A triangle is made up of three points, $A, B$, and $P$.
$A(-1, 0)$
$B(0, 1)$
$P$ is a point on $y^2 = x$
Minimize the area of Triangle $ABP$.
My approach is far too complicated, which generalize $P$ as $(t^2, t)$, which makes the whole thing quite messy. Maybe that's the right thing to do but I'm looking at the whole thing wrong.
On
One way is with lagrange multipliers. Think of $ AB $ as the base of the triangle.

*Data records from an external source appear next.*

A fitted model's guesses for real and hypothetical materials (not first-principles results).

1. Ca<sub>3</sub>PuTe<sub>4</sub> in P4/mmm, no. 123, (112) facet: ML-r2SCAN+rVV10 specific surface energy 0.57 J m⁻²
2. Mg<sub>2</sub>BeS<sub>3</sub> in Cc, no. 9, (010) facet: ML-r2SCAN meta-GGA ionisation energy 6.60 eV
3. AgCu<sub>2</sub>SbSe<sub>4</sub> in I-42m, no. 121, neutral selenium-site vacancy, Se-rich: ML-r2SCAN+rVV10 formation enthalpy 1.02 eV
4. Zr<sub>3</sub>TiC<sub>4</sub> in Cmmm, no. 65, (201) facet: ML-RPBE ΔE_H (RPBE) -0.59 eV
5. monolayer PdSe2 on TiS2: ML-r2SCAN+rVV10 with HSE06 band edges (remark: this method failed a lab check) electron barrier height 1.77 eV
6. Al0.4375Ga0.5625P0.6875Sb0.3125/Si0.875Ge0.125 on Ge(110): ML-HSE06 + spin-orbit coupling (remark: this method failed a lab check) band offset CBM(second layer) − CBM(first layer) -0.47 eV
7. Mg<sub>2</sub>SiS<sub>4</sub> in I-42m, no. 121: ML-B3LYP static dielectric constant κ 6.07
8. RbLiSeO<sub>4</sub> in P6<sub>3</sub>, no. 173, neutral oxygen-site vacancy, O-rich: ML-r2SCAN+U formation enthalpy 1.78 eV
9. MoAs2Se2 in C222: ML-r2SCAN+rVV10 predicted band gap E<sub>g</sub> 0.79 eV
10. YAl<sub>7</sub>P<sub>8</sub> in Cm, no. 8, phosphorus-site vacancy: ML-DD-RSH-CAM (remark: further charges may be stable) E(+/0) - E<sub>VBM</sub> 1.75 eV
11. FeCoAl<sub>3</sub> in R3m, no. 160, (11-20) facet: ML-r2SCAN+rVV10 WF 4.70 eV
12. Bi<sub>2</sub>Te<sub>3</sub> in P6<sub>3</sub>mc, no. 186, temperature: 300: ML-r2SCAN+rVV10 direction-averaged phonon thermal conductivity of the isotopically pure crystal at 300 K from the Boltzmann transport equation with r2SCAN 1.53 W/(m·K)
13. Ga4SnTe4 in I-4, (110) surface: ML-r2SCAN meta-GGA ionisation energy 5.13 eV
14. LiB<sub>4</sub>CN<sub>3</sub> in Cmcm, no. 63, (011) facet: ML-r2SCAN meta-GGA ionisation energy 4.83 eV
15. C14H10MnN6Te in C2/m: ML-r2SCAN+rVV10 electron effective mass m* 4.6 m_e
16. junction between In<sub>0.4375</sub>Ga<sub>0.5625</sub>As<sub>0.375</sub>Sb<sub>0.625</sub> and In<sub>0.5</sub>Al<sub>0.5</sub>As<sub>0.5</sub>Sb<sub>0.5</sub> on a (001) GaSb substrate: ML-HSE06 + spin-orbit coupling (remark: this method failed a lab check) band offset VBM(first layer) − VBM(second layer) 0.34 eV
17. Al<sub>9</sub>Fe<sub>15</sub>Cu<sub>6</sub>Au<sub>5</sub> in Cmmm, no. 65: ML-r2SCAN meta-GGA predicted band gap E<sub>g</sub> 0.00 eV
18. Al<sub>2</sub>O<sub>3</sub>(100) (β-gallia structure)–Na(110) interface: ML-r2SCAN+rVV10 (remark: this method failed a lab check) work of separation 0.30 J m⁻²
19. BaAg<sub>4</sub>SbP<sub>2</sub> in P4/mmm, no. 123, (100) facet: ML-r2SCAN meta-GGA WF 4.21 eV
20. amorphous gallium-silicon-arsenic-selenium (7 at.% Ga, 11 at.% Si, 22 at.% As and 60 at.% Se): ML-r2SCAN+D3 (remark: a learned potential made the glass) predicted bandgap without tail states 1.84 eV
21. VO(AsO<sub>4</sub>) in P4/nmm, no. 129: ML-r2SCAN+rVV10 electron effective mass m* 4.7 m_e
22. MgMnGe in P4/nmm: ML-r2SCAN meta-GGA bulk elastic modulus 66 GPa
23. ScZrGaAl in P2/m, no. 10, pair of Ga_Zr and Zr_Ga antisite defects, charge: 0: ML-r2SCAN meta-GGA site-exchange energy for two neighboring atoms 1.29 eV
24. InMo2N3 in P-3m1: ML-r2SCAN meta-GGA bulk elastic modulus 234 GPa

formula & space group & method & shear modulus [GPa] \\
\hline
La3W4Al & P4/mmm & ML-DFT (PBEsol) & 35 \\
orthorhombic Cr4K2Te9ThZr2 & Cmc21 & ML-DFT (PBEsol) & 21 \\
Mg2NF & Fd-3m & ML-r2SCAN meta-GGA & 76 \\
tetragonal ordered GeTe0.4S0.6 & P-421m & ML-r2SCAN+rVV10 & 22 \\
orthorhombic In2PdSc & Cmcm & ML-r2SCAN meta-GGA & 37 \\
monoclinic Ni9SnTa2 & C2/m & ML-DFT (PBEsol) & 95 \\
Ni2Ir2Pt & C2/m & ML-r2SCAN meta-GGA & 133 \\
Pb5Te4Se & I4/mmm & ML-r2SCAN+rVV10 & 28 \\
monoclinic CrF4Li2 & C2/m & ML-r2SCAN+U & 22 \\
rhombohedral AlCF3GeO3 & R-3 & ML-r2SCAN+D4 & 23 \\
triclinic Li2Ni5O16Si5 & P1 & ML-r2SCAN+U & 50 \\
HfScGe2 & I4/mmm & ML-r2SCAN meta-GGA & 57 \\
tetragonal Hf7Mg16MnO32 & P4/mmm & ML-r2SCAN meta-GGA & 84 \\
orthorhombic CoPtTaV & Pmmm & ML-r2SCAN meta-GGA & 104 \\
orthorhombic GaNaTe2 & Pmc21 & ML-r2SCAN meta-GGA & 9 \\
orthorhombic Ba2InS5Sn & Cmc21 & ML-r2SCAN+rVV10 & 21 \\
Sr7CaY8In8 & Ama2 & ML-r2SCAN meta-GGA & 23 \\
tetragonal Gd4MgRh5 & P4/mmm & ML-r2SCAN meta-GGA & 37 \\
Sc2Si3Bi & P4/mbm & ML-DFT (PBEsol) & 46 \\
tetragonal Au3IrSc4 & P4/mmm & ML-r2SCAN meta-GGA & 42 \\
monoclinic HfLi2Mg2O5 & C2/m & ML-r2SCAN+rVV10 & 91 \\
monoclinic Ba4SSb2 & Cc & ML-r2SCAN+rVV10 & 18 \\
cubic Tl3TaSe4 (thallium tantalum selenide) & I-43m & ML-r2SCAN meta-GGA & 6 \\
monoclinic B2Cs2O7U & C2/c & ML-r2SCAN+U & 17 \\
A fitted model's guesses for known or invented materials (not first-principles results).

Formula	Space group	Method	Electron density of states mass [m_e]
C<sub>14</sub>Na<sub>8</sub>N<sub>2</sub>O<sub>8</sub>	P-1, No. 2	ML-r2SCAN+rVV10	6.3
C<sub>8</sub>H<sub>8</sub>Br<sub>2</sub>N<sub>2</sub>O<sub>3</sub>	Cc, No. 9	ML-r2SCAN+rVV10	8.5
Li<sub>2</sub>Ge<sub>2</sub>O<sub>5</sub> (lithium digermanate)	Pbcn, No. 60	ML-DFT-r2SCAN	0.49
Li<sub>2</sub>Y<sub>3</sub>Ti<sub>3</sub>Mo<sub>4</sub>O<sub>18</sub>	P-1, No. 2	ML-r2SCAN+U	7.8
UTe2Br2	P-1	ML-r2SCAN+rVV10	5.4
CdIn2S4	I-4	ML-r2SCAN+rVV10	0.209
K<sub>2</sub>CeHoS<sub>4</sub>	P2/m, No. 10	ML-r2SCAN+rVV10	0.99
KNdCl4	P4/nbm	ML-r2SCAN+rVV10	2.18
RbMn(BrH<sub>3</sub>)<sub>6</sub>(FO<sub>4</sub>)<sub>2</sub>F<sub>2</sub>	R-3, No. 148	ML-r2SCAN+rVV10	10.4
BaTiO(TeO<sub>3</sub>)<sub>2</sub>	Ama2, No. 40	ML-r2SCAN+rVV10	3.0
Pr<sub>4</sub>(SeO<sub>3</sub>)<sub>2</sub>(SeO<sub>4</sub>)F<sub>6</sub>	C2/c, No. 15	ML-DFT-r2SCAN	4.4
OP	Pbca, No. 61	ML-r2SCAN+rVV10	1.87
La2Th2BiIO11	Fd-3m	ML-DFT-r2SCAN	3.7
Cs<sub>2</sub>RbBr<sub>3</sub>	P-3m1, No. 164	ML-r2SCAN+rVV10	0.38
Gd<sub>2</sub>H<sub>2</sub>ICl<sub>3</sub>	P3m1, No. 156	ML-r2SCAN+rVV10	28
CaMgOS	Pca2<sub>1</sub>, No. 29	ML-DFT-r2SCAN	0.55
CsCdScF<sub>6</sub>	Imma, No. 74	ML-DFT-r2SCAN	0.67
ZnMoPo2	P42/n	ML-r2SCAN+rVV10	1.84
Ge<sub>10</sub>H<sub>10</sub>Cl<sub>2</sub>N<sub>2</sub>O<sub>8</sub>	P2<sub>1</sub>/c, No. 14	ML-r2SCAN+rVV10	3.4
Fr<sub>7</sub>CsHo<sub>4</sub>Ag<sub>4</sub>Cl<sub>3</sub>F<sub>21</sub>	P-1, No. 2	ML-DFT-r2SCAN	0.55
Mg<sub>4</sub>As<sub>2</sub>O<sub>9</sub>	Pbam, No. 55	ML-DFT-r2SCAN	0.44
KAlSi	P-6m2, No. 187	ML-DFT-r2SCAN	1.69
K<sub>4</sub>MgPu<sub>3</sub>O<sub>12</sub>	P4<sub>2</sub>/m, No. 84	ML-DFT-r2SCAN	4.5
AgNbF<sub>6</sub>	C2/m, No. 12	ML-DFT-r2SCAN	12.5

Learned estimates of DFT results for possibly hypothetical materials (not calculations):

ML-r²SCAN with HSE06 band edges predicts that iodine on the oxygen site (I_O) in AlVO4 (space group Cmcm, no. 63) (remark: further charges may be stable) has a charge-state transition level (0/−) referenced to the VBM of 4.52 eV.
1. Ga2RuMnO6 in R3: ML-r2SCAN+U shifted to the HSE06 gap refractive index at 589 nm (along c) 2.65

Then the area will be minimized when P is closest to the line $ AB $. This requires the tangent of $ y^2 = x $ to be parallel to the line $ AB $, which has slope 1. So $ \frac{dy}{dx} = \frac{1}{2 \sqrt{x}} = 1 $, which gives $ x = \frac{1}{4} $.
HINT:
$1$st of all, it should be $(t^2,t)$
Now the area $$\frac12\left|\det\begin{pmatrix} -1 & 0 & 1 \\ 0 & 1 & 1 \\ t^2 & t&1\end{pmatrix}\right|$$
$$=\frac12 (t^2-t+1)=\frac{(2t-1)^2+3}8\ge \frac38$$
So, the area will be minimum if $t=\frac12$